\(\def\Real{\mathbb{R}}\def\Comp{\mathbb{C}}\def\Rat{\mathbb{Q}}\def\Field{\mathbb{F}}\def\Fun{\mathbf{Fun}}\def\e{\mathbf{e}}

\def\f{\mathbf{f}}\def\bv{\mathbf{v}}\def\i{\mathbf{i}}

\def\eye{\left(\begin{array}{cc}1&0\\0&1\end{array}\right)}

\def\bra#1{\langle #1|}\def\ket#1{|#1\rangle}\def\j{\mathbf{j}}\def\dim{\mathrm{dim}}

\def\ker{\mathbf{ker}}\def\im{\mathbf{im}}

\)

**1.** Determinant is a function of square matrices (can be defined for any operator \(A:U\to U\), but we’ll avoid this abstract detour).
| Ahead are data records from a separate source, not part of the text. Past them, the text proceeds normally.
First-principles data

According to PBEsol, Si: the Si(001) surface with 1 B, 1 C, 1 Si and 1 H added, structure c4b8b2 has a total energy change from the initial state of -0.04 eV.
At the PBEsol level, HfO2: monoclinic HfO2 with 1 Ag, 1 F and 1 H added, in charge state +2, structure 152422 shows a total energy change from the initial state of 0.36 eV.
According to PBEsol, GaN: GaN with 3 F added and 1 Ga removed, in charge state +1, structure e987ab has a total energy change from the initial state of -0.24 eV.
According to DFT-r2SCAN, MoS2: monolayer MoS2 with 3 Mo removed, structure fb94e3 has a total energy change from the initial state of 0.43 eV.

{"formula": "WMo2S2Se4", "sg": "Cm, monoclinic", "case": "-1.2% (001) biaxial strain", "xc": "r2SCAN+D3(BJ)", "volume [A^3/atom]": 19.4}
{"formula": "LaLuMn2Al6", "sg": "Fm-3m, cubic", "xc": "PBEsol", "volume [A^3/atom]": 18.7}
Computed values

At the DFT (LDA) level, O$_{8}$Si$_{3}$Sn [R3m] (external pressure of 2.5 GPa) shows an atomic volume of 19 Å^3/atom.

At the DFT (PBE) level, Ba$_{2}$O$_{9}$SnSrZr$_{2}$ [P3m1] ((0001) biaxial strain, ε = +1%) shows a unit cell dimension a of 5.996 Å, a c of 7.212 Å, a density of 5.971 g cm⁻³, an avg. NN distance r$_{NN}$ of 2.269 Å, a distance from strontium to the closest atom in its first coordination shell of 2.905 Å and a maximum first-shell bond length around strontium of 2.998 Å.

At the PET-OMat-S (machine-learned potential) level, Cr$_{3}$P [I$\bar{4}$2m] (remark: without LO-TO splitting) shows a highest optical phonon frequency at Γ of 481 1/cm.

At the DFT (PBE) level, MoO$_{3}$ [Pm$\bar{3}$m] (with the lattice vectors of OsO$_{3}$) (remark: doubtful) shows a bulk modulus B$_{0}$ of 244 GPa.

At the DFT (PBE) level, AgCuAl6 [P4/mmm] (+1.6% biaxial strain in the (001) plane) shows a calculated band gap of 0.0 eV.

According to DFT (PBE), CoFeNi$_{2}$ [I$\bar{4}$m2] has an atomic volume of 11 Å^3/atom.

At the SevenNet-0 (machine-learned potential) level, Mn$_{2}$PdPt [Pmmm] (remark: not the ground state) shows an atomic volume of 15 Å^3/atom.

According to Stillinger-Weber (force field), HgCdSe2 [P63mc] has an elastic stiffness c44 of 22.25 GPa, a Poisson's ratio (Hill) of 0.297, an aggregate compressional wave velocity V$_{P}$ of 3.492 km/s, a transverse elastic wave velocity in the polycrystal of 1.875 km/s and a Debye characteristic temperature from elastic data of 205.5 K.

According to DFT (PBEsol), Li$_{2}$Se$_{7}$SrTa$_{2}$ [I4/mmm] has an atomic volume of 22 Å^3/atom.

At the DFT (LDA) level, TiTaSi4 [Amm2] shows a density of states within about 0.2 eV of the Fermi energy of 0.422 states/eV per atom.

At the PET-OMAD-S (machine-learned potential) level, Cu$_{4}$HfS$_{4}$ [I$\bar{4}$2m] shows an atomic volume of 18 Å^3/atom.

At the PBE+D3(BJ) level, MoS$_{8}$TaW$_{2}$ [Pmm2] (uniaxial strain ε = +2.4% along [100]) shows a unit cell dimension a of 3.269 Å, a b of 11.95 Å, a c of 5.504 Å, a density of 6.957 g cm⁻³, an avg. NN distance r$_{NN}$ of 2.412 Å and a distance from tungsten to the closest atom in its first coordination shell of 2.400 Å.

According to DFT (PBE), Cu2ClBr [P3m1] has an E$_{form}$ of -0.4 eV per atom.

According to DFT (PBE), SiSn [Imm2] has a density of 4.156 g cm⁻³, an avg. NN distance r$_{NN}$ of 2.502 Å, a unit cell dimension a of 4.285 Å, a b of 7.415 Å, a c of 7.384 Å and an average of the 4 shortest interatomic distances from the Sn site of 2.692 Å.

Experiment gives Pt (Fm-3m) a Debye temperature of 240 K (calorimetric, low-temperature limit). At the DFT (PBEsol) level, Pt [Fm-3m] shows a Debye characteristic temperature from elastic data of 240.0 K.

At the DFT (PBEsol) level, Al$_{2}$BN$_{3}$ [I$\bar{4}$m2] shows a lowest zone-center optical phonon frequency (negative if imaginary) of 260.8 1/cm.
Computed values

Cr3RuO6(10-1) surface (space group C2, no. 5)
functional: r²SCAN
ionization potential: 4.77 eV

DFT results

C₂NF₃ (space group R3m), gap: G0W0 by the Bethe-Salpeter equation (on r2SCAN's bands, from G0W0's gap) → computed energy of the lowest optically active exciton (with Eg from G0W0) 8.58 eV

First-principles data

Ta5WMo6 (space group Immm)
functional: DFT-HSE06
density of states within about 0.4 eV of the Fermi level: 0.517 states/eV per atom

RhSc₂Zn (space group Fm3̄m), neutral scandium on the zinc site, 32 atoms per supercell
functional: DFT-r2SCAN
density of states within about 0.4 eV of the Fermi level: 0.671 states/eV per atom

Compound & Space group & System & Method & Remark & Result \\
\hline
Nb$_5$Mo & #123 & (110)-oriented surface, 6.9 Å thick film & r2SCAN meta-GGA & - & density of states within about 0.2 eV of the Fermi energy 1.042 states/eV per atom \\
YScFe$_2$CGe$_2$ & #8 & (010)-oriented surface, 7.7 Å thick film & HSE03 & - & magnetic moment per atom 0.60 Bohr magnetons per atom \\
SrMgAuAg & #160 & (11-20)-oriented surface, 14.0 Å thick film & r2SCAN+SOC & doubtful: it includes the strain energy of another functional's geometry & surface formation energy 0.79 J/m2 \\
HfAgZn & #189 & neutral Ag$_{\mathrm{Hf}}$ defect, calculated in a cell of 27 atoms & HSE06 hybrid DFT & - & density of states within about 0.4 eV of the Fermi energy 0.494 states/eV per atom \\
AgBiF$_4$ & #109 & Sn$_{\mathrm{Bi}}$ defect, 1 in every 4 substituted & SCAN+rVV10 & - & substitution energy 0.11 eV \\
LaCoC2 & Cc & (010) surface, 8.1 Å film & r2SCAN meta-GGA & - & surface formation energy 1.34 J/m2 \\
KBS$_2$ & #167 & (11-20)-oriented surface, 7.8 Å thick film & BEEF-vdW & - & electron affinity (EA) 1.72 eV \\
Ni6InSb & P-6m2 & - & r2SCAN meta-GGA & - & cell length a 5.246 Å; cell length c 4.205 Å \\
InSiS3 & P-31m & - & r2SCAN+D3(BJ) & - & C$_{33}$ 34.55 GPa; C$_{44}$ 6.97 GPa; isotropic Poisson ratio (VRH) 0.265 \\
CsRb2MgBr5 & Immm & Ba substituting for Rb, 1 in 8 & r2SCAN meta-GGA & - & cell length a 5.289 Å; cell parameter along the b axis 7.979 Å; cell length c 16.08 Å; average distance from the dopant site to its 7 nearest neighbors 3.332 Å; ΔV$_{atom}$/V$_{atom}$ 0.999 % \\
ordered In$_{0.2}$Ga$_{0.8}$P$_{0.2}$As$_{0.8}$ & #44 & - & r2SCAN meta-GGA & - & electron band mass 0.05 m₀ \\
Ba$_4$GeBr$_4$ & #12 & (010)-oriented surface, 9.5 Å thick film & DFT (PBEsol) & - & ionization potential (IP) 2.48 eV \\
HfTe$_3$ & #11 & Ti$_{\mathrm{Hf}}$ defect, 1 in every 8 substituted & PET-OMAD-S (machine-learned potential) & doubtful: it includes the strain energy of another functional's geometry & substitution energy 0.53 eV \\
SrSbO2Cl & P21/m & (110) surface, 10.5 Å film & BEEF-vdW & - & electron affinity (EA) 3.06 eV \\
HgZn2CdS4 & Pm & - & Stillinger-Weber (force field) & - & mean atomic volume 22.2 A^3/atom \\
ZnIn2 & Fm-3m & Cd substituting for In, 1 in 16 & r2SCAN+SOC & doubtful & density of states within about 0.4 eV of the Fermi energy 0.328 states/eV per atom \\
Calculated properties

Within r2SCAN0, tetragonal Ba11Sr4CaO16 (space group I4/mmm, no. 139) is found to have a magnetic moment of 0.00 μB/atom. Within r2SCAN meta-GGA, V_N⁰ in orthorhombic Zr4GaN2 (space group Cmcm, no. 63) (at the N-rich extreme) is found to have a formation energy of 4.32 eV. Within r2SCAN+rVV10, LaRuAl4Ge2 (space group P4/mmm) is found to have a calculated band gap of 0.00 eV. Within r2SCAN meta-GGA, olivine-type Mg2SiS4 (space group Pnma) is found to have a density of 2.43 g/cm³, an energy above competing phases of -44 meV/atom and a cohesive energy of 4.17 eV/atom. Within r2SCAN+D4, monoclinic GeSeS (space group P21/c, no. 14) is found to have a bulk modulus of 16 GPa. The (20-23) face of hcp Tm (space group P63/mmc, no. 194) was studied in r2SCAN meta-GGA, where its surface energy equals 1.17 J/m2. tetragonal HeSr3Al2O6 (space group I4/mmm, no. 139) was studied in r2SCAN meta-GGA, where its volume equals 12.0 Å³/atom. trigonal Ba5Ta4O15 (space group P-3m1, no. 164) was studied in HSE06 hybrid DFT, where its bulk modulus in HSE06 equals 125 GPa, its shear modulus in HSE06 equals 64 GPa and its Young's modulus in HSE06 equals 164 GPa.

It can be defined as a function that has the following properties:

- It is linear in columns (i.e. if in a matrix \(A\) a column (say, \(k\)-th) is \(\lambda_1 e_1 +\lambda_2 e_2\), then

\[

f(A)=\lambda_1f(A_1)+\lambda_2f(A_2),

\]

where \(A_i\) obtained by replacing \(k\)-th column with \(e_i, i=1,2\). - It is zero if two columns are the same, and
- \(f(E)=1\).